Adaptive Spectral Rotation via Joint Cluster and Pairwise Structure

Abstract

Density structure and pairwise structure serve as two different but complementary perspectives for clustering. Either side of road is frequently visited and explored by multiple clustering methods. However, there are seldom approaches, which could mutually exploit both structures for clustering. To address this problem, in this paper, we develop a novel adaptive joint clustering algorithm, which combines unsupervised discrete orthogonal least squares discriminant analysis (DOLSDA) and discrete spectral clustering (DSC) with adaptive neighbors and side information into a unified model. Firstly, we extend supervised OLSDA to a discrete kernel clustering problem.
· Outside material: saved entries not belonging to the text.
Within GGA-PBEsol, Y$_{4}$SeTe$_{2}$ in R-3m, #166 (remark: without LO-TO splitting) is found to have a highest optical phonon frequency at Γ of 213 cm⁻¹.
Within GGA-PBEsol, Mn$_{7}$Ru in Im-3m, #229 (remark: without LO-TO splitting) is found to have a highest optical phonon frequency at Γ of 313 cm⁻¹.
Co3Ni in P4/mmm was studied in EAM (force field) (remark: without LO-TO splitting), where its highest optical phonon frequency at Γ equals 316 cm⁻¹.
La2Lu2Ge2O in I4/mmm was studied in SevenNet-0 (machine-learned potential) (remark: without LO-TO splitting), where its highest optical phonon frequency at Γ equals 268 cm⁻¹.
Within PET-OMat-S (machine-learned potential), Na$_{2}$SnCl$_{4}$ in Cmmm, #65 (remark: without LO-TO splitting) is found to have a highest optical phonon frequency at Γ of 193 cm⁻¹.
MnVO$_{4}$ in Cmmm, #65 was studied in PET-OMat-S (machine-learned potential) (remark: without LO-TO splitting), where its highest optical phonon frequency at Γ equals 672 cm⁻¹.
Within GGA-PBEsol, Ga$_{4}$AlAs$_{5}$ in I-4, #82 (+0.5% isotropic strain within the (001) plane) (remark: without LO-TO splitting) is found to have a highest optical phonon frequency at Γ of 343 cm⁻¹.
Within PET-OMat-S (machine-learned potential), Ag$_{4}$MnNiGe$_{2}$S$_{8}$ in Amm2, #38 (remark: without LO-TO splitting) is found to have a highest optical phonon frequency at Γ of 333 cm⁻¹.
MgZn2O3 in P3m1 was studied in GGA-PBEsol (remark: without LO-TO splitting), where its highest optical phonon frequency at Γ equals 582 cm⁻¹.
Within PET-MAD-S 1.6 (machine-learned potential), K$_{4}$Au$_{4}$SnGe in C2, #5 (remark: without LO-TO splitting) is found to have a highest optical phonon frequency at Γ of 167 cm⁻¹.
Within PET-MAD-S 1.6 (machine-learned potential), Ag$_{5}$Au$_{3}$ in P4/mmm, #123 (remark: without LO-TO splitting) is found to have a highest optical phonon frequency at Γ of 153 cm⁻¹.
Within MACE-MPA-0 (machine-learned potential), KNaZnO$_{2}$ in C2/m, #12 (remark: without LO-TO splitting) is found to have a highest optical phonon frequency at Γ of 486 cm⁻¹.
Co5Cu2Ag7 in P4/mmm was studied in MACE-MPA-0 (machine-learned potential) (remark: without LO-TO splitting), where its highest optical phonon frequency at Γ equals 192 cm⁻¹.
Within MACE-MPA-0 (machine-learned potential), TaMoO$_{5}$ in P4/nmm, #129 (remark: without LO-TO splitting) is found to have a highest optical phonon frequency at Γ of 947 cm⁻¹.
Within GGA-PBEsol, LiVOsSn in F-43m, #216 (remark: without LO-TO splitting) is found to have a highest optical phonon frequency at Γ of 434 cm⁻¹.
Within HSE, La$_{2}$MnPd$_{3}$P$_{4}$ in P-4m2, #115 (remark: not the ground state; doubtful; without LO-TO splitting) is found to have a highest optical phonon frequency at Γ of 306 cm⁻¹.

To further achieve a clear pairwise structure, a new similarity with adaptive neighbors is then derived to establish sparse Laplacian matrix. In addition, side information could be incorporated to formulate clearer graph by modifying the proposed similarity. Based on the constructed graph, DSC is embedded with the discrete kernel OLSDA (DKOLSDA) clustering to exploit both cluster and pairwise data structures. Equipped with the proposed framework regarding quadratic weighted optimization, adaptive weight can be obtained automatically to leverage both unsupervised DKOLSDA and DSC. Since the unified problem is still discrete, we develop an increment scheme to achieve the optimal spectral rotation for the approximate solution to the predicted indicator.